Trick to use file paths with spaces in Mallet (Terminal, OSx)?


Is there a trick to be able to use file paths with spaces in Mallet through the terminal on mac?

For example, all of the following give me errors:

escaping the space

./bin/mallet import-dir  --input /Volumes/Macintosh\ HD/Users/MY_NAME/Desktop/en --output /Users/MY_NAME/Desktop/en.mallet --remove-stopwords TRUE --keep-sequence TRUE

double quotes, no escapes

./bin/mallet import-dir --input "/Volumes/Macintosh HD/Users/MY_NAME/Desktop/en" --output /Users/MY_NAME/Desktop/en.mallet --remove-stopwords TRUE --keep-sequence TRUE

and, with double quotes

./bin/mallet import-dir --input "/Volumes/Macintosh\ HD/Users/MY_NAME/Desktop/en" --output /Users/MY_NAME/Desktop/en.mallet --remove-stopwords TRUE --keep-sequence TRUE

and finally with single quotes

./bin/mallet import-dir --input '/Volumes/Macintosh\ HD/Users/MY_NAME/Desktop/en' --output /Users/MY_NAME/Desktop/en.mallet --remove-stopwords TRUE --keep-sequence TRUE

They all want to treat the folder as multiple folders, split on the space:

Labels = 
   /Volumes/Macintosh\
   HD/Users/MY_NAME/Desktop/en
Exception in thread "main" java.lang.IllegalArgumentException: /Volumes/Macintosh\ is not a directory.
    at cc.mallet.pipe.iterator.FileIterator.<init>(FileIterator.java:108)
    at cc.mallet.pipe.iterator.FileIterator.<init>(FileIterator.java:145)
    at cc.mallet.classify.tui.Text2Vectors.main(Text2Vectors.java:322)

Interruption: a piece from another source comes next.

[-4.558, -0.848, -9.751], [-1.588, -0.838, -9.754], [-3.074, 1.778, -7.881], [-1.542, 4.447, -7.874], [-4.61, -0.88, -7.873], [-1.534, 0.895, -7.246], [-4.616, 0.896, -7.248], [-3.075, 3.555, -7.246], [-1.537, 0.89, -5.352], [-3.075, -1.775, -5.352], [-4.613, 0.89, -5.354], [-4.613, -0.886, -4.724], [-1.537, 4.441, -4.724], [-3.075, 1.778, -4.724], [-4.614, -0.888, -2.836], [-1.538, 4.44, -2.836], [-3.076, 1.776, -2.836], [-3.076, 0.0, -2.205], [0.0, 0.0, -2.205], [-1.538, 2.664, -2.205], [-3.076, 0.0, -0.312], [0.0, 0.0, -0.312], [-1.538, 2.664, -0.312], [-4.614, -0.888, 0.312], [-1.538, 4.44, 0.312], [-3.076, 1.776, 0.312], [-4.614, -0.888, 2.199], [-1.538, 4.44, 2.199], [-3.076, 1.776, 2.199], [-1.538, 0.888, 2.83], [-3.076, -1.776, 2.83], [-4.614, 0.888, 2.83], [-1.537, 0.891, 4.724], [-3.073, -1.778, 4.724], [-4.617, 0.887, 4.724], [-4.607, -0.891, 5.348], [-1.538, 4.446, 5.348], [-3.081, 1.772, 5.348], [-1.538, -0.878, 7.237], [-3.083, 1.771, 7.237], [-4.606, -0.894, 7.237], [-1.537, 2.664, 7.826], [-4.613, 2.662, 7.886], [-3.077, -0.0, 7.885], [-1.538, 2.662, 9.664], [-4.614, 2.661, 9.808], [-3.077, -0.002, 9.807], [-0.025, 1.786, 10.406], [-3.052, 1.786, 10.407], [-1.54, 4.411, 10.409], [-1.541, 2.667, 12.088], [-3.098, -0.002, 12.735], [-4.592, 2.665, 12.73], [-1.539, 2.694, 14.524], [-3.857, -1.311, 15.127], [-3.833, 1.35, 15.141], [-1.534, 0.031, 16.116], [-3.046, 2.711, 17.614], [-0.013, 2.701, 17.616], [-1.527, 0.046, 19.132], [-3.784, 1.426, 19.989], [-3.872, -1.239, 20.003], [-1.523, 2.677, 20.961]]}}, {"contact_face": "(112)", "contact_strains_percent": [0.5, -1.2], "area_angstrom2": 49.2, "formula": "C49Rh10Si53Zr19", "electron_barrier_eV": 1.3, "hole_barrier_eV": 1.84, "interface_energy_J_per_m2": 0.81, "rough_electron_barrier_at_the_opposite_face_eV": 2.18, "k_mesh": [6, 4, 1], "largest_force_eV_per_angstrom": 0.067, "relaxation_settled": true, "thickest_mixed_layer_angstrom": 2.2, "contact_atoms": 29, "contact_atoms_over_3.6_angstrom_from_the_semiconductors": 11, "structure_from_the_learned_potential": {"lattice_angstrom": [[0.0, 5.327, 0.0], [-9.227, 0.0, 0.0], [-3.338, -0.431, 33.525]], "species": ["Rh", "Rh", "Zr", "Zr", "Zr", "C", "Zr", "Zr", "Rh", "Rh", "Zr", "Zr", "Si", "Si", "Si", "Si", "C", "C", "C", "C", "C", "C", "Si", "Si", "Si", "Si", "Si", "Si", "C", "C", "C", "C", "C", "C", "Si", "Si", "Si", "Si", "Si", "Si", "C", "C", "C", "C", "C", "C", "Si", "Si", "Si", "Si", "Si", "Si", "C", "C", "C", "C", "C", "C", "Si", "Si", "Si", "Si", "Si", "Si", "C", "C", "C", "C", "C", "C", "Si", "Si", "Si", "Si", "Si", "Si", "C", "C", "C", "C", "C", "C", "Si", "Si", "Si", "Si", "Si", "Si", "C", "C", "C", "C", "C", "C", "Si", "Si", "Si", "Si", "Si", "Si", "C", "C", "C", "C", "C", "C", "Si", "Si", "Si", "Si", "Si", "Si", "Rh", "Zr", "Rh", "Zr", "Si", "Zr", "Zr", "Rh", "Zr", "Rh", "Zr", "Zr", "Zr", "Rh", "Zr", "Zr", "Rh", "Zr", "Zr"], "cartesian_positions_angstrom": [[-0.82, 4.104, -13.983], [-5.292, 4.396, -13.751], [-4.408, 1.788, -13.631], [-1.25, 1.518, -13.399], [-7.695, 3.015, -12.929], [-8.468, 1.067, -12.398], [-2.958, 4.393, -12.096], [-6.358, 0.403, -11.673], [-0.047, 4.691, -11.379], [-5.395, 3.132, -11.256], [-9.218, 1.827, -10.222], [-3.324, 1.766, -10.258], [-7.553, 4.15, -9.793], [-1.733, 4.347, -9.732], [-4.412, 4.615, -9.711], [-6.513, 1.902, -9.584], [-9.226, 1.761, -7.91], [-3.094, 1.774, -7.923], [-7.667, 4.429, -7.881], [-1.54, 4.429, -7.862], [-4.601, 4.447, -7.839], [-6.163, 1.786, -7.775], [-1.551, 0.91, -7.304], [-9.216, 3.519, -7.279], [-7.727, 0.879, -7.25], [-4.592, 0.905, -7.243], [-3.073, 3.513, -7.248], [-6.143, 3.566, -7.209], [-9.224, 3.55, -5.365], [-1.541, 0.888, -5.372], [-6.146, 3.56, -5.329], [-7.694, 0.88, -5.347], [-3.074, 3.549, -5.349], [-4.61, 0.891, -5.342], [-7.693, 4.44, -4.723], [-9.233, 1.772, -4.738], [-4.606, 4.445, -4.721], [-6.153, 1.772, -4.727], [-1.535, 4.443, -4.738], [-3.07, 1.773, -4.73], [-7.69, 4.44, -2.836], [-9.227, 1.776, -2.836], [-4.614, 4.44, -2.836], [-6.152, 1.776, -2.836], [-1.538, 4.44, -2.836], [-3.076, 1.776, -2.836], [-6.152, 5.327, -2.205], [-7.69, 2.664, -2.205], [-3.076, 5.327, -2.205], [-4.614, 2.664, -2.205], [0.0, 0.0, -2.205], [-1.538, 2.664, -2.205], [-6.152, 5.327, -0.312], [-7.69, 2.664, -0.312], [-3.076, 5.327, -0.312], [-4.614, 2.664, -0.312], [0.0, 0.0, -0.312], [-1.538, 2.664, -0.312], [-7.69, 4.44, 0.312], [-9.227, 1.776, 0.312], [-4.614, 4.44, 0.312], [-6.152, 1.776, 0.312], [-1.538, 4.44, 0.312], [-3.076, 1.776, 0.312], [-7.69, 4.44, 2.199], [-9.227, 1.776, 2.199], [-4.614, 4.44, 2.199], [-6.152, 1.776, 2.199], [-1.538, 4.44, 2.199], [-3.076, 1.776, 2.199], [-9.227, 3.552, 2.83], [-1.538, 0.888, 2.83], [-6.152, 3.552, 2.83], [-7.69, 0.888, 2.83], [-3.076, 3.552, 2.83], [-4.614, 0.888, 2.83], [-9.23, 3.549, 4.737], [-1.537, 0.885, 4.73], [-6.153, 3.559, 4.729], [-7.691, 0.889, 4.725], [-3.071, 3.552, 4.735], [-4.61, 0.888, 4.723], [-7.698, 4.445, 5.348], [-9.229, 1.768, 5.354], [-4.61, 4.442, 5.345], [-6.149, 1.778, 5.326], [-1.535, 4.444, 5.363], [-3.072, 1.772, 5.344], [-6.143, 1.775, 7.207], [-3.07, 1.773, 7.242], [-7.705, 4.446, 7.247], [-4.612, 4.443, 7.245], [-9.226, 1.767, 7.257], [-1.536, 4.453, 7.276], [-4.613, 2.657, 7.831], [-6.162, 5.335, 7.835], [-7.674, 2.66, 7.834], [-1.534, 2.669, 7.862], [-3.08, 0.008, 7.891], [-0.002, 5.331, 7.932], [-7.644, 2.644, 9.704], [-6.177, 5.327, 9.728], [-4.605, 2.638, 9.722], [-1.524, 2.677, 9.743], [-3.097, 0.013, 9.83], [-0.003, 5.331, 9.91], [-4.672, 4.418, 10.292], [-6.143, 1.744, 10.414], [-3.029, 1.825, 10.41], [-7.656, 4.374, 10.416], [-9.2, 1.858, 10.417], [-1.578, 4.399, 10.493], [-4.576, 2.792, 12.089], [-3.324, 0.058, 12.516], [-8.624, 2.73, 12.56], [-0.114, 0.028, 12.601], [-6.575, 4.183, 12.728], [-6.475, 1.445, 13.565], [-1.86, 2.706, 13.437], [-4.009, 1.474, 14.793], [-4.88, 4.062, 14.9], [-8.951, 1.479, 15.021], [-7.919, 4.089, 15.152], [-1.809, 5.287, 15.543], [-6.388, 1.44, 16.636], [-8.794, 5.357, 17.393], [-3.314, 2.567, 17.286], [-0.201, 2.634, 17.498], [-4.014, 5.305, 17.257], [-6.379, 4.077, 18.188], [-1.826, 5.308, 18.926]]}, "structure_relaxed_in_r2scan": {"lattice_angstrom": [[0.0, 5.327, 0.0], [-9.227, 0.0, 0.0], [-3.354, -0.493, 33.609]], "species": ["Rh", "Rh", "Zr", "Zr", "Zr", "C", "Zr", "Zr", "Rh", "Rh", "Zr", "Zr", "Si", "Si", "Si", "Si", "C", "C", "C", "C", "C", "C", "Si", "Si", "Si", "Si", "Si", "Si", "C", "C", "C", "C", "C", "C", "Si", "Si", "Si", "Si", "Si", "Si", "C", "C", "C", "C", "C", "C", "Si", "Si", "Si", "Si", "Si", "Si", "C", "C", "C", "C", "C", "C", "Si", "Si", "Si", "Si", "Si", "Si", "C", "C", "C", "C", "C", "C", "Si", "Si", "Si", "Si", "Si", "Si", "C", "C", "C", "C", "C", "C", "Si", "Si", "Si", "Si", "Si", "Si", "C", "C", "C", "C", "C", "C", "Si", "Si", "Si", "Si", "Si", "Si", "C", "C", "C", "C", "C", "C", "Si", "Si", "Si", "Si", "Si", "Si", "Rh", "Zr", "Rh", "Zr", "Si", "Zr", "Zr", "Rh", "Zr", "Rh", "Zr", "Zr", "Zr", "Rh", "Zr", "Zr", "Rh", "Zr", "Zr"], "cartesian_positions_angstrom": [[-0.716, 4.213, -13.987], [-5.334, 4.385, -13.763], [-4.384, 1.8, -13.65], [-1.283, 1.588, -13.467], [-7.684,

Is there anyway around this, other than renaming all of my files with spaces to underscores? (I understand that I don't need to type /Volumes/Macintosh\ HD/... but can just start at /Users. This was just an example.)


Solution

  • The issue is that import-dir is designed to take multiple directories as input. The argument parser would need a way to distinguish this use case from the "escaped space" use case, keeping in mind that Windows paths can end in \.

    The best way to support both cases might be to add a --single-input option that would take its argument as a single string.

    I also find that the spreadsheet-style import-file command is almost always preferable to working with directories.